Monday, Feb. 22, 1971
Pioneering in South Carolina
Does a poverty-stricken area need more industry or more conservation? Last year the usual answer--more industry--seemed obvious to South Carolina boosters. They cheered when West Germany's Badische Anilin-&-Soda Fabrik (B.A.S.F.), one of the world's biggest chemical manufacturers, announced plans to build a $200 million dyestuff and petrochemical complex on an estuary of the state's Port Royal Sound. More than a third of the work force in surrounding Beaufort and Jasper counties earns less than $3,000 a year; the new industry would bring jobs and income in a region where poor blacks and some whites actually go hungry.
Much to the surprise of B.A.S.F. and local boosters, a strong and unlikely coalition of conservationists, retired businessmen and black fishermen fought the plan. Despite promised safeguards, they argued, the scheme would probably pollute Port Royal Sound, thus destroying the existing tourism and shell-fishing industries (TIME, Jan. 26, 1970). Last month the giant company completely abandoned its plans.

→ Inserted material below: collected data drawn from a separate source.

N 3.741 2.941 12.299
N 7.882 3.762 12.28
N 1.266 4.555 12.33
N 5.374 5.342 12.264
Ti 7.521 5.803 12.313
N -1.256 6.245 12.335
N 7.061 7.884 12.316
N 4.604 9.59 12.284
Ti 4.173 0.84 12.399
Ti 8.314 1.685 12.406
N -0.399 2.086 12.353
N 0.426 8.695 12.393
Ti 2.514 9.087 12.389
Ti -0.778 4.168 12.46
Ti -4.133 9.953 12.451
Ti 4.928 7.481 12.626
Ti 5.937 3.183 13.072
C 5.526 5.732 13.647
C 3.77 8.217 14.3
C 4.431 1.507 14.396
C 7.376 2.324 14.388
C -0.612 4.415 14.532
C 6.022 4.762 14.476
C -3.852 9.831 14.528
C 2.813 8.817 14.821
C 8.357 1.731 14.854
H 9.191 1.252 15.343
C 4.754 2.244 15.337
H 2.096 9.326 15.444
H 6.268 4.963 15.521
C -0.41 4.678 15.716
C -3.549 9.717 15.713
H 4.977 2.755 16.255
H -0.254 4.877 16.758
H -3.3 9.622 16.752

A slab (C12H6N48Ti48), relaxed in rev-vdW-DF2 with the first 48 atoms held:
114
Lattice="10.7848 0 0 -4.148 9.9552 0 0 0 25" pbc="T T F"
N 0.01 0 6
Ti 2.084 0.415 6
N 4.158 0.83 6
Ti 6.232 1.244 6
N 8.306 1.659 6
Ti -0.405 2.074 6
N 1.669 2.489 6
Ti 3.743 2.904 6
N 5.817 3.318 6
Ti 7.891 3.733 6
N -0.82 4.148 6
Ti 1.254 4.563 6
N 3.328 4.978 6
Ti 5.402 5.392 6
N 7.476 5.807 6
Ti -1.234 6.222 6
N 0.84 6.637 6
Ti 2.914 7.052 6
N 4.988 7.466 6
Ti 7.062 7.881 6
N -1.649 8.296 6
Ti 0.425 8.711 6
N 2.499 9.126 6
Ti 4.573 9.54 6
Ti 0.01 0 8.115
N 2.084 0.415 8.115
Ti 4.158 0.83 8.115
N 6.232 1.244 8.115
Ti 8.306 1.659 8.115
N -0.405 2.074 8.115
Ti 1.669 2.489 8.115
N 3.743 2.904 8.115
Ti 5.817 3.318 8.115
N 7.891 3.733 8.115
Ti -0.82 4.148 8.115
N 1.254 4.563 8.115
Ti 3.328 4.978 8.115
N 5.402 5.392 8.115
Ti 7.476 5.807 8.115
N -1.234 6.222 8.115
Ti 0.84 6.637 8.115
N 2.914 7.052 8.115
Ti 4.988 7.466 8.115
N 7.062 7.881 8.115
Ti -1.649 8.296 8.115
N 0.425 8.711 8.115
Ti 2.499 9.126 8.115
N 4.573 9.54 8.115
Ti 2.087 0.379 10.231
Ti 6.245 1.267 10.241
Ti -0.427 2.025 10.22
Ti 3.807 2.901 10.223
N 5.815 3.316 10.22
Ti 7.825 3.7 10.224
N -0.826 4.142 10.242
Ti 1.261 4.591 10.22
Ti 5.383 5.379 10.23
N 7.473 5.816 10.249
Ti -1.232 6.265 10.201
Ti 2.929 7.059 10.236
Ti 7.032 7.923 10.25
Ti 0.434 8.718 10.242
Ti 4.591 9.549 10.248
N 0.015 0.002 10.254
N 4.161 0.829 10.258
N 8.305 1.66 10.263
N 1.671 2.485 10.253
N 3.321 4.972 10.261
N 0.839 6.644 10.257
N 4.986 7.472 10.278
N -1.65 8.3 10.279
N 2.507 9.128 10.269
Ti 1.651 2.476 12.231
Ti -0.799 4.144 12.216
Ti 7.531 5.812 12.228
N -1.271 6.167 12.247
N 2.108 0.421 12.336
N 6.252 1.192 12.272
N 3.716 2.926 12.269
N 7.883 3.784 12.28
Ti 3.269 4.944 12.293
N 5.415 5.349 12.252
N 2.871 7.004 12.258
N 0.474 8.753 12.291
N 4.608 9.598 12.276
Ti 4.173 0.843 12.378
Ti 8.291 1.704 12.395
N -0.406 2.097 12.35
N 1.242 4.55 12.4
Ti 0.787 6.653 12.362
N 7.06 7.868 12.357
Ti -1.605 8.288 12.438
Ti 2.527 9.094 12.382
Ti 0.023 0.001 12.464
Ti 4.922 7.475 12.627
Ti 5.794 3.155 13.059
C 5.187 5.649 13.65
C -0.655 7.547 14.272
C 3.805 8.258 14.297
C 4.724 1.825 14.388
C 7.302 2.432 14.411
C 5.253 4.582 14.507
C -3.91 9.925 14.557
C 0.248 6.911 14.846
C 2.867 8.883 14.821
C 4 0.934 14.857
C 8.304 1.848 14.851
H 9.125 1.341 15.335
H 3.369 0.228 15.368
H 2.155 9.405 15.437
H 5.068 4.681 15.577
H 0.928 6.464 15.551
C -3.703 9.869 15.768
H -3.545 9.799 16.827

A slab (C12H6N48Ti48), relaxed in rev-vdW-DF2 with the first 48 atoms held:
114
Lattice="10.7848 0 0 -4.148 9.9552 0 0 0 25" pbc="T T F"
N 0.01 0 6
Ti 2.084 0.415 6
N 4.158 0.83 6
Ti 6.232 1.244 6
N 8.306 1.659 6
Ti -0.405 2.074 6
N 1.669 2.489 6
Ti 3.743 2.904 6
N 5.817 3.318 6
Ti 7.891 3.733 6
N -0.82 4.148 6
Ti 1.254 4.563 6
N 3.328 4.978 6
Ti 5.402 5.392 6
N 7.476 5.807 6
Ti -1.234 6.222 6
N 0.84 6.637 6
Ti 2.914 7.052 6
N 4.988 7.466 6
Ti 7.062 7.881 6
N -1.649 8.296 6
Ti 0.425 8.711 6
N 2.499 9.126 6
Ti 4.573 9.54 6
Ti 0.01 0 8.115
N 2.084 0.415 8.115
Ti 4.158 0.83 8.115
N 6.232 1.244 8.115
Ti 8.306 1.659 8.115
N -0.405 2.074 8.115
Ti 1.669 2.489 8.115
N 3.743 2.904 8.115
Ti 5.817 3.318 8.115
N 7.891 3.733 8.115
Ti -0.82 4.148 8.115
N 1.254 4.563 8.115
Ti 3.328 4.978 8.115
N 5.402 5.392 8.115
Ti 7.476 5.807 8.115
N -1.234 6.222 8.115
Ti 0.84 6.637 8.115
N 2.914 7.052 8.115
Ti 4.988 7.466 8.115
N 7.062 7.881 8.115
Ti -1.649 8.296 8.115
N 0.425 8.711 8.115
Ti 2.499 9.126 8.115
N 4.573 9.54 8.115
Ti 2.093 0.381 10.229
N 4.166 0.832 10.25
Ti 6.242 1.262 10.247
Ti -0.421 2.024 10.213
Ti 3.814 2.893 10.229
N 5.815 3.317 10.218
Ti 7.825 3.71 10.216
N -0.831 4.141 10.243
Ti 1.249 4.587 10.225
N 3.316 4.973 10.244
Ti 5.389 5.385 10.23
Ti -1.246 6.263 10.207
Ti 2.922 7.071 10.234
Ti 0.433 8.724 10.244
Ti 4.595 9.54 10.24
N 8.308 1.657 10.257
N 1.674 2.484 10.254
N 7.466 5.811 10.264
N 0.832 6.645 10.258
N 4.983 7.469 10.283
Ti 7.036 7.909 10.259
N -1.649 8.299 10.283
N 2.507 9.133 10.273
N -4.127 9.952 10.25
Ti 1.655 2.473 12.235
Ti -0.798 4.142 12.216
Ti 3.235 4.942 12.23
N 2.121 0.422 12.335
N 6.256 1.21 12.295
N -0.395 2.089 12.342
N 3.732 2.947 12.295
N 7.879 3.759 12.256
N 5.362 5.342 12.268
Ti 7.507 5.795 12.296
N -1.288 6.161 12.257
N 2.871 6.999 12.267
N 7.071 7.88 12.343
N 0.474 8.758 12.293
N 4.614 9.594 12.272
Ti 4.18 0.857 12.399
Ti 8.318 1.679 12.377
N 1.228 4.546 12.395
Ti 0.779 6.656 12.363
Ti 2.523 9.097 12.388
Ti -1.607 8.289 12.455
Ti -4.115 9.951 12.459
Ti 4.925 7.488 12.625
Ti 5.959 3.197 13.072
C 5.518 5.745 13.646
C -0.637 7.552 14.271
C 3.802 8.259 14.301
C 4.473 1.536 14.391
C 7.443 2.389 14.384
C 6.045 4.787 14.47
C -3.865 9.902 14.54
C 0.27 6.91 14.834
C 2.863 8.887 14.82
C 8.44 1.825 14.854
H 9.265 1.318 15.332
C 4.825 2.27 15.325
H 2.143 9.407 15.43
H 6.291 4.996 15.513
H 0.952 6.473 15.542
C -3.563 9.837 15.73
H 5.067 2.764 16.246
H -3.298 9.761 16.767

Indigenous Innovation. The region, adjoining industrial Savannah, Ga., lost an immediate source of new tax revenue, but it gained a broad land-use plan that could order and enhance future development.

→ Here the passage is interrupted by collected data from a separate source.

Relaxed structures: P63/mmc Mg(10-10) on Cmc21 WP2(010)

5 cells of Mg(10-10) on 5 of WP2(010), with [2-423] along [201]; the film is strained by −0.9% and −3.2% in the plane and +1.5% along its normal. The learned potential PET-MAD placed the film on the substrate, for up to three pairs of terminations. DFT then relaxed up to 6 Å on each side of the interface, with the rest of the substrate held and the rest of the film rigid, and the same atoms of each slab alone.

The interface (Mg50P60W30), relaxed in r2SCAN+rVV10:
140
Lattice="-6.3431 4.9722 0 -3.1716 -9.9445 0 0 0 43.2" pbc="T T F"
P -7.925 -6.155 6.997
P -4.754 -6.155 6.997
P -7.925 -1.183 6.997
P -4.754 -1.183 6.997
P -1.582 -1.183 6.997
W -6.339 -7.444 8.406
W -3.168 -7.444 8.406
P -7.925 -4.407 8.366
P -4.753 -4.407 8.366
P -1.582 -4.407 8.366
W -6.339 -2.472 8.406
W -3.168 -2.472 8.406
P -4.753 0.565 8.366
P -1.582 0.565 8.366
W -6.339 2.5 8.406
P -4.753 -6.862 10.141
P -7.925 -1.89 10.141
P -4.753 -1.89 10.141
P -1.582 -1.89 10.141
P -4.753 3.082 10.141
W -9.511 -4.973 10.303
W -6.34 -4.973 10.303
W -3.168 -4.973 10.303
W -6.34 -0.001 10.303
W -3.168 -0.001 10.303
P -4.755 -8.486 11.539
P -7.926 -3.513 11.539
P -4.755 -3.514 11.539
P -1.583 -3.514 11.539
P -4.755 1.459 11.539
P -6.343 -5.964 12.631
P -3.172 -5.964 12.631
P -6.343 -0.991 12.631
P -3.172 -0.991 12.631
P -6.343 3.981 12.631
W -4.757 -7.462 13.829
W -7.929 -2.49 13.829
W -4.757 -2.49 13.829
W -1.586 -2.49 13.829
W -4.757 2.482 13.829
P -3.172 -9.362 14.094
P -6.343 -4.39 14.094
P -3.172 -4.39 14.094
P -6.343 0.583 14.094
P -3.172 0.583 14.094
P -6.343 -6.876 15.644
P -3.172 -6.876 15.644
P -6.343 -1.904 15.644
P -3.172 -1.903 15.644
P -6.343 3.069 15.644
W -7.929 -4.976 15.909
W -4.757 -4.976 15.909
W -7.929 -0.004 15.909
W -4.757 -0.004 15.909
W -1.586 -0.004 15.909
P -3.172 -8.45 17.107
P -6.343 -3.478 17.107
P -3.172 -3.478 17.107
P -6.343 1.495 17.107
P -3.172 1.495 17.107
P -7.935 -6.004 18.185
P -4.76 -5.997 18.198
P -7.937 -1.033 18.187
P -4.759 -1.023 18.202
P -1.589 -1.015 18.204
W -3.185 -7.479 19.446
W -6.346 -2.499 19.433
W -3.18 -2.493 19.446
W -6.348 2.468 19.419
W -3.168 2.474 19.441
P -7.939 -4.405 19.61
P -4.757 -4.387 19.607
P -1.582 -4.395 19.598
P -4.743 0.56 19.641
P -1.617 0.567 19.656
W -6.344 -5.019 21.343
W -3.163 -5.005 21.344
P -7.949 -1.918 21.277
P -1.608 -1.896 21.284
P -4.754 3.065 21.262
P -4.756 -6.913 21.352
P -4.753 -1.954 21.358
W -6.358 -0.048 21.351
W -3.19 -0.03 21.45
W -6.344 4.946 21.383
P -7.901 -3.639 22.576
P -1.54 -3.617 22.599
P -4.897 1.387 22.615
P -4.773 -3.727 22.71
P -4.705 -8.61 22.753
Mg -7.447 -6.05 23.943
Mg -3.121 -2.027 23.942
Mg -2.584 -5.236 24.235
Mg -3.461 0.795 24.47
Mg -8.121 -3.03 24.884
Mg -6.52 1.83 24.906
Mg -5.93 -1.055 25.139
Mg -0.669 -0.211 25.065
Mg -4.673 -7.089 25.163
Mg -5.285 -4.081 25.262
Mg -2.717 -3.572 26.945
Mg -3.352 -0.675 26.967
Mg -4.001 2.377 26.975
Mg -7.78 -4.68 27.123
Mg -2.114 -6.474 27.169
Mg -4.296 -8.59 27.892
Mg -6.196 0.409 27.94
Mg -6.854 3.34 27.95
Mg -4.941 -5.584 28.014
Mg -5.61 -2.587 27.952
Mg -7.481 -6.08 29.8
Mg -2.406 -5.085 29.8
Mg -8.115 -3.097 29.8
Mg -3.04 -2.102 29.8
Mg -3.675 0.881 29.8
Mg -4.626 -7.076 30.757
Mg -5.261 -4.092 30.757
Mg -5.895 -1.109 30.757
Mg -0.82 -0.115 30.757
Mg -6.529 1.874 30.757
Mg -7.795 -4.587 32.579
Mg -2.72 -3.592 32.579
Mg -8.429 -1.603 32.579
Mg -3.355 -0.609 32.579
Mg -3.989 2.375 32.579
Mg -4.308 -8.566 33.509
Mg -4.942 -5.582 33.509
Mg -5.577 -2.599 33.509
Mg -6.211 0.384 33.509
Mg -6.845 3.368 33.509
Mg -7.477 -6.082 35.392
Mg -2.402 -5.088 35.392
Mg -8.111 -3.099 35.392
Mg -3.037 -2.104 35.392
Mg -3.671 0.879 35.392
Mg -4.622 -7.076 36.243
Mg -5.257 -4.093 36.243
Mg -5.891 -1.109 36.243
Mg -0.817 -0.115 36.243
Mg -6.526 1.874 36.243

The strained slab of P63/mmc Mg(10-10) alone (Mg50), relaxed in r2SCAN+rVV10:
50
Lattice="-6.3431 4.9722 0 -3.1716 -9.9445 0 0 0 25.6" pbc="T T F"
Mg -7.509 -6.054 6.788
Mg -2.434 -5.059 6.788
Mg -8.143 -3.07 6.788
Mg -3.068 -2.076 6.788
Mg -3.703 0.908 6.788
Mg -4.654 -7.048 7.634
Mg -5.289 -4.065 7.634
Mg -5.923 -1.081 7.634
Mg -0.849 -0.087 7.634
Mg -6.557 1.902 7.634
Mg -2.119 -6.55 9.557
Mg -7.827 -4.562 9.557
Mg -2.753 -3.567 9.557
Mg -3.387 -0.584 9.557
Mg -4.022 2.4 9.557
Mg -4.339 -8.54 10.487
Mg -4.973 -5.556 10.487
Mg -5.608 -2.573 10.487
Mg -0.533 -1.579 10.487
Mg -6.242 0.41 10.487
Mg -7.512 -6.053 12.321
Mg -2.438 -5.059 12.321
Mg -8.146 -3.07 12.321
Mg -3.072 -2.076 12.321
Mg -3.706 0.908 12.321
Mg -4.658 -7.049 13.278
Mg -5.292 -4.066 13.278
Mg -5.926 -1.083 13.278
Mg -0.852 -0.088 13.278
Mg -6.561 1.901 13.278
Mg -2.118 -6.549 15.101
Mg -7.826 -4.56 15.101
Mg -2.752 -3.566 15.101
Mg -3.386 -0.582 15.101
Mg -4.021 2.401 15.101
Mg -4.34 -8.539 16.03
Mg -4.974 -5.556 16.03
Mg -5.608 -2.572 16.03
Mg -0.534 -1.578 16.03
Mg -6.242 0.411 16.03
Mg -7.509 -6.056 17.913
Mg -2.434 -5.061 17.913
Mg -8.143 -3.072 17.913
Mg -3.068 -2.078 17.913
Mg -3.703 0.906 17.913
Mg -4.654 -7.05 18.764
Mg -5.288 -4.066 18.764
Mg -5.923 -1.083 18.764
Mg -0.848 -0.088 18.764
Mg -6.557 1.9 18.764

The plan is the result of one large landowner's wish to develop 11,000 acres on Hilton Head Island, a coastal oasis for well-to-do retired executives, who hotly opposed the B.A.S.F. plan. Fred Hack, president of the Hilton Head Co., asked the architectural firm of Skidmore, Owings & Merrill to draw up a suitable land plan. What Planner John Galston of S.O.M. suggested is a regional plan to develop indigenous industry (fishing, farming, wood products), a step that he feels will create the greatest economic growth. As Galston sees it, "an artificially created economy" like B.A.S.F. would actually remove 4,000 to 9,000 local jobs. "Though it would probably create just as many," he says, "it would take at least ten to 15 years to do it." Galston's far more subtle plan calls for protecting the environment by welcoming light industry around major existing towns inland. Heavy industry would be confined to the environs of Savannah.
Fish and Men. The problem with such a broad plan is how to muster political support to carry it out. The Hilton Head Co. is eager to start, but other South Carolinians have deep reservations. J. Bonner Manly, director of the South Carolina Development Board, argues that the plan will take up to 20 years to complete--while hunger continues. Manly adds that he will seek far more industry for the region, because "I still put human beings ahead of birds and fish."

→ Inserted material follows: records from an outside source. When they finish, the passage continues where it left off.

As 6.03 8.028 -1.419
As 10.04 8.026 -1.422
As 14.053 8.014 -1.425
As 10.037 12.045 -1.428
As 14.05 12.044 -1.431
Ga 12.079 4.025 -0.055
Ga 3.994 3.996 0
Ga 8.016 4.015 -0.009
Cu 16.049 4.036 -0.015
Ga 8.034 8.024 0.003
Ga 12.049 8.021 0.001
Ga 8.022 12.047 -0.011
Ga 16.062 12.033 -0.014
Ga 12.042 12.051 0.001
As 4.007 1.988 1.419
As 8.032 6.017 1.425
As 12.05 6.012 1.415
As 8.033 10.039 1.421
As 12.043 10.037 1.419
As 12.043 14.052 1.426
Al 6.016 2.01 2.825
Al 6.017 6.019 2.831
Al 10.049 6.021 2.829
Al 10.04 10.051 2.841
Al 10.03 14.107 2.85
As 6.015 4.015 4.249
As 10.04 4.015 4.244
As 10.034 8.032 4.245
As 10.052 12.067 4.242
Ga 8.03 4.014 5.671
Ga 8.03 8.018 5.676
As 8.021 6.014 7.1

A periodic cell (Al12As24CuGa11, charge +2), relaxed in HSE06:
48
Lattice="-4.0142 -8.0284 -5.6691 4.0142 -8.0284 5.6691 -8.0284 4.0142 5.6691" pbc="T T T"
Al -6.033 -6.067 -2.902
As -5.956 -4.04 -1.47
As -2.005 -4.036 -1.464
As -2.038 -12.026 -1.414
As -6.018 -8.047 -1.44
As -2.022 -8.045 -1.431
Ga -8.011 -8.042 0.005
Ga -4.024 -8.036 -0.011
Ga -7.934 -4.044 -0.025
Ga -3.986 -4.037 -0.029
As -0.006 -14.07 1.324
As 0.01 -2.019 1.317
As -7.999 -6.039 1.425
As -4.01 -6.031 1.408
As 0.012 -6.037 1.448
As -7.997 -2.019 1.41
As -4.019 -2.018 1.388
As -4.044 -10.036 1.458
As -0.001 -9.997 1.47
Al -2.028 -10.027 2.838
Al -10.042 -6.007 2.768
Al -6 -6.017 2.828
Al -2.017 -6.008 2.817
Al -10.031 -2.056 2.759
Al -6 -2.03 2.816
Al -1.999 -1.987 2.761
Al -6.037 -10.042 2.903
Al 2.018 -9.999 2.875
Al 2.015 -6.025 2.867
As -2.003 -3.994 4.218
As -5.989 -0.026 4.241
As -6.022 -8.008 4.277
As -2.065 -8.009 4.251
As -6.005 -4.019 4.252
As -6.001 -12.038 4.412
As 1.992 -8.001 4.408
Ga -8.045 -7.972 5.635
Ga -8.023 -4.009 5.628
Ga -8.014 -0.05 5.599
Ga -4.034 -8.011 5.701
Ga -0.084 -8.024 5.657
Ga -3.999 -3.992 5.665
Ga -0.031 -3.982 5.669
As -4.014 -5.985 7.126
As -0.051 -5.991 7.104
As -4.003 -2.02 7.133
Al -2.038 -6.002 8.562
Cu -4.013 -4.027 11.281
Relaxed structures: W3MoS8

One point defect at a time was put into W3MoS8: W vacancy (site 2 of 2); S-on-W antisite (site 2 of 2). The perfect cell has 48 atoms. Its lattice was held, and the atoms relaxed.

A neutral W vacancy (site 2 of 2) in W3MoS8 (P-6m2), 48-atom cell, relaxed in PBE+D3(BJ) (VASP):
{"group": "P-6m2", "cell": {"a": 6.305, "c": 24.229}, "sites": [["Mo", "1b", 0, 0, 0.5], ["Mo", "3k", 0, 0.5, 0.5], ["S", "2g", 0, 0, 0.185], ["S", "2g", 0, 0, 0.315], ["S", "2h", "1/3", "2/3", 0.0628], ["S", "2h", "1/3", "2/3", 0.4355], ["S", "6n", 0.0001, 0.5, 0.1849], ["S", "6n", 0.3333, 0.1667, 0.4355], ["S", "6n", 0.3345, 0.1673, 0.0646], ["S", "6n", 0.5, 0.0001, 0.315], ["W", "2h", "1/3", "2/3", 0.25], ["W", "3j", 0.5071, 0.0141, 0], ["W", "6n", 0.3334, 0.1667, 0.25]]}

A neutral S-on-W antisite (site 2 of 2) in W3MoS8 (P-6m2), 48-atom cell, relaxed in PBE+D3(BJ) (VASP):
{"group": "Amm2", "cell": {"a": 24.229, "b": 6.305, "c": 10.92}, "sites": [["Mo", "2a", 0, 0, 0.1683], ["Mo", "2a", 0, 0, 0.6683], ["Mo", "4d", 0, 0.25, 0.9183], ["S", "2b", 0.5, 0, 0.1011], ["S", "4c", 0.0646, 0, 0.335], ["S", "4c", 0.0646, 0, 0.835], ["S", "4c", 0.1853, 0, 0.1686], ["S", "4c", 0.1854, 0, 0.6686], ["S", "4c", 0.3154, 0, 0.1686], ["S", "4c", 0.3155, 0, 0.6683], ["S", "4c", 0.4353, 0, 0.8354], ["S", "4c", 0.4358, 0, 0.3351], ["S", "8f", 0.0646, 0.25, 0.585], ["S", "8f", 0.1854, 0.2499, 0.9185], ["S", "8f", 0.3155, 0.2498, 0.4186], ["S", "8f", 0.435, 0.2427, 0.5858], ["W", "2b", 0.5, 0, 0.6701], ["W", "4c", 0.2505, 0, 0.3353], ["W", "4c", 0.2505, 0, 0.8353], ["W", "4e", 0.5, 0.2402, 0.4172], ["W", "8f", 0.2504, 0.2499, 0.0851]]}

By contrast, the S.O.M. plan is warmly backed by Thomas Barnwell Jr., an official of the black-run Hilton Head Fishing Cooperative. Barnwell is for development--as long as nothing harms the area's shrimp fishing. "Too often," he says, "environmentalists worry only about industrial pollution while ignoring the needs of the poor." In this case, birds and fish may be crucial to saving human beings.
The differing opinions graphically illustrate the special economic problems of coastal estuaries. The rich breeding grounds of two-thirds of the nation's commercial fish and the sites of some of the country's loveliest landscapes, U.S. estuaries are vanishing fast, victims of heedless developers and waterfront land speculators. The S.O.M. plan is a model of what to do: a shrewd effort to blend ecology and economy in a region that badly needs both.